As someone who has met a few of the people from The Game, I can tell you it's mostly crapware with very little to learn from.

The basic flaw with The Game(and most of the games of the characters in it) is that they take this to such extreme that instead of becoming charming and attractive, you become a paranoid insecure jerk.

That said, The Game has helped motivate many to take action in a critical area of their life.

I always refer to it as a 'cargo cult' theory of human interaction
I always wondered what bothered me about these 'The Game' approaches to "successfully influence people" and I think you really nailed it down.

OF COURSE people will find it easier to agree with you if they have agreed with you before - that should be obvious. The question is - what do you have to do to get that? 'The Game' seems to say - "well, anything that is necessary, of course", as though aping people into nodding was some kind of accomplishment and as though that accomplishment in itself was admirable and healthy.

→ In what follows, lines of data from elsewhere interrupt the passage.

### All the formation energies

| Defect | fixed by the rival phases (eV) | Error bar (eV) |
|---|---|---|
| Ge vacancy | 0.96 | 0.12 |
| Ge-on-Rh antisite | −0.27 | 0.02 |
| Ge-on-Au antisite | 0.35 | 0.01 |
| Rh vacancy | 0.14 | 0.07 |
| Rh-on-Ge antisite | −0.42 | 0.02 |
| Rh-on-Au antisite | −0.29 | 0.02 |
| Au vacancy | −0.44 | 0.05 |
| Au-on-Ge antisite | −0.26 | 0.01 |
| Au-on-Rh antisite | 0.14 | 0.03 |

Each defect's formation energy at the chemical potentials that the neighbouring phases fix. V is a vacancy. A pair of elements is an atom of the first on a site of the second.

### Disorder that keeps the composition

A set of defects that keeps the composition has an energy that depends on no chemical potential. Its members are far apart. In its error bar their changes with k add with their signs.

| Set | Defects | Their E_f against the pure elements (eV) | Sum (eV) | For each defect (eV) |
|---|---|---|---|---|
| Ge–Rh exchange | Ge-on-Rh antisite, Rh-on-Ge antisite | (−1.69) + (1.01) | −0.69 ± 0.03 | −0.34 |
| Rh–Au exchange | Rh-on-Au antisite, Au-on-Rh antisite | (−0.29) + (0.14) | −0.16 ± 0.04 | −0.08 |
| Ge–Au exchange | Ge-on-Au antisite, Au-on-Ge antisite | (−1.08) + (1.17) | 0.09 ± 0.01 | 0.04 |
| Schottky set | 3 × Au vacancy, Ge vacancy, 8 × Rh vacancy | 3 × (−0.51) + (2.32) + 8 × (0.07), with 12 atoms returned to the crystal at −0.051 each | 0.77 ± 0.67 | 0.06 |

### Limits

The supercell has 96 atoms, and no larger one was tried. Each kind was calculated on one site, from one start. Clusters and impurities are left out, so the cheapest defect is only that among defects of single atoms. In 1 of the states that count the energy had nearly stopped falling, but a force of over 0.1 eV/Å was left. The error bars cover the k-points, and the unfinished relaxation, and leave out the cell's size, the functional and any lower minimum that no start found.

# Simulated properties of Rb3SrCaCdCl9, polymorph F4 (part 3 of 7)

The nominal charges in Rb3SrCaCdCl9 are Rb +1, Sr +2, Ca +2, Cd +2 and Cl -1. A structure search gave the polymorphs and their orderings their names. “The learned potential” is the interatomic potential of that search. Our DFT code, like VASP, is a plane-wave DFT code. These logs supplement a report on the compound, whose other calculations supply the inputs that aren't derived here.

F4-294, an ordering of polymorph F4, as relaxed in r²SCAN+rVV10 with no U, in fractional coordinates:
P1; a 10.451, b 12.120, c 16.546, α 82.1, β 71.6, γ 64.5
Rb 0.828 0.007 0.337
Rb 0.009 0.998 0.999
Rb 0.626 0.000 0.668
Rb 0.913 0.506 0.669
Rb 0.250 0.508 0.998
Rb 0.081 0.502 0.333
Rb 0.341 0.003 0.337
Rb 0.502 0.995 0.999
Rb 0.164 0.999 0.668
Rb 0.419 0.509 0.664
Rb 0.733 0.507 0.004
Rb 0.575 0.502 0.330
Sr 0.124 0.754 0.496
Sr 0.784 0.759 0.172
Sr 0.703 0.254 0.837
Sr 0.044 0.246 0.165
Ca 0.208 0.253 0.831
Ca 0.957 0.749 0.834
Ca 0.375 0.248 0.499
Ca 0.870 0.259 0.502
Cd 0.292 0.747 0.162
Cd 0.534 0.258 0.170
Cd 0.622 0.752 0.505
Cd 0.453 0.756 0.834
Cl 0.835 0.996 0.841
Cl 0.006 0.011 0.493
Cl 0.170 0.989 0.163
Cl 0.430 0.752 0.999
Cl 0.715 0.757 0.797
Cl 0.073 0.750 0.120
Cl 0.143 0.749 0.322
Cl 0.838 0.756 0.547
Cl 0.102 0.752 0.670
Cl 0.415 0.504 0.167
Cl 0.084 0.502 0.828
Cl 0.253 0.495 0.500
Cl 0.143 0.256 0.456
Cl 0.937 0.256 0.885
Cl 0.520 0.253 0.331
Cl 0.545 0.258 0.011
Cl 0.229 0.244 0.665
Cl 0.277 0.253 0.215
Cl 0.328 0.999 0.836
Cl 0.495 0.998 0.500
Cl 0.657 0.016 0.169
Cl 0.813 0.745 0.998
Cl 0.193 0.752 0.870
Cl 0.503 0.754 0.208
Cl 0.767 0.755 0.346
Cl 0.411 0.748 0.459
Cl 0.478 0.761 0.669
Cl 0.912 0.503 0.170
Cl 0.575 0.516 0.832
Cl 0.743 0.509 0.508
Cl 0.603 0.248 0.542
Cl 0.476 0.253 0.782
Cl 0.881 0.260 0.338
Cl 0.204 0.252 0.993
Cl 0.865 0.254 0.665
Cl 0.797 0.254 0.124
Rb has 8 Cl at 3.27–3.94 Å; Sr has 6 Cl at 2.80–2.86 Å; Ca has 6 Cl at 2.66–2.78 Å; Cd has 6 Cl at 2.58–2.70 Å.
By those neighbours, the Rb polyhedra share corners, edges and faces with one another and form a three-dimensional network; the Sr polyhedra share corners with one another and form isolated groups; the Ca polyhedra share corners with one another and form chains; the Cd polyhedra share corners with one another and form isolated groups. All the bonds between cations and anions together form a three-dimensional network.

F4-1518, an ordering of polymorph F4, as relaxed in r²SCAN+rVV10 with no U, in fractional coordinates:
P1; a 10.495, b 12.033, c 16.583, α 82.0, β 72.1, γ 64.3
Rb 0.147 0.983 0.688
Rb 0.002 0.986 0.009
Rb 0.340 0.989 0.334
Rb 0.098 0.502 0.316
Rb 0.744 0.512 0.000
Rb 0.927 0.514 0.663
Rb 0.621 0.989 0.676
Rb 0.490 0.986 0.013
Rb 0.829 0.993 0.334
Rb 0.596 0.499 0.316
Rb 0.248 0.511 0.995
Rb 0.436 0.511 0.653
Sr 0.202 0.250 0.833
Sr 0.133 0.744 0.499
Sr 0.699 0.249 0.835
Sr 0.883 0.252 0.500
Ca 0.383 0.238 0.496
Ca 0.541 0.248 0.168
Ca 0.793 0.747 0.168
Ca 0.044 0.245 0.164
Cd 0.293 0.747 0.162
Cd 0.948 0.750 0.836
Cd 0.451 0.749 0.833
Cd 0.628 0.751 0.499
Cl 0.673 0.996 0.173
Cl 0.503 0.989 0.483
Cl 0.338 0.987 0.846
Cl 0.198 0.249 0.004
Cl 0.275 0.239 0.208
Cl 0.927 0.241 0.893
Cl 0.240 0.219 0.660
Cl 0.162 0.259 0.440
Cl 0.528 0.254 0.332
Cl 0.061 0.511 0.847
Cl 0.418 0.502 0.166
Cl 0.256 0.486 0.509
Cl 0.840 0.771 0.535
Cl 0.065 0.738 0.134
Cl 0.092 0.729 0.677
Cl 0.824 0.760 0.999
Cl 0.163 0.751 0.323
Cl 0.718 0.738 0.806
Cl 0.165 0.991 0.161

I'd rather have people actually agree with me in small things that we both care about and then be happy to agree with me big time. If you need to bullshit, "warm up" or in some other ways mislead people (and yes, that includes "Weather is great, isn't it?" when you don't really care about the weather), you are building a pile of very tiny lies to make the jump to the big lie less noticeable. At some point, you will just cross the bullshit horizon, the point at which MOSTLY what you do is lie to and trick people - and have fun with your empty soul while you're at it.

It is indeed a cargo cult - you do achieve things with it, but then you sit there in your wooden mock-up flight control tower next to your empty dirt runway wearing your headphones made of straws and wonder why you never seem to actually be happy.

But it's not a cargo cult if it works, or even partially works.
It took me a second too. What the gp says is that the fake relationships are cargo too. The players are mistaking the thing for its description. Beautiful people are not beautiful relationships, and friendships built on lies and partial truths are trustless and empty.
Alright now, let's not oversimplify this. There are billion shades of gray in how truthful we are in our daily relationships. Most people hide stuff from those close to us on a daily basis. Does this render those relationships as fake or almost fake? I'd argue no.

Similarly, while some of the relationships formed from your pickup skills may be premised almost entirely on lies, that is not the norm. I'd actually say most relationships turn out to be much like normal relationships--and most certainly not a type where the other party is thinking you're a millionaire when in fact you are broke in reality.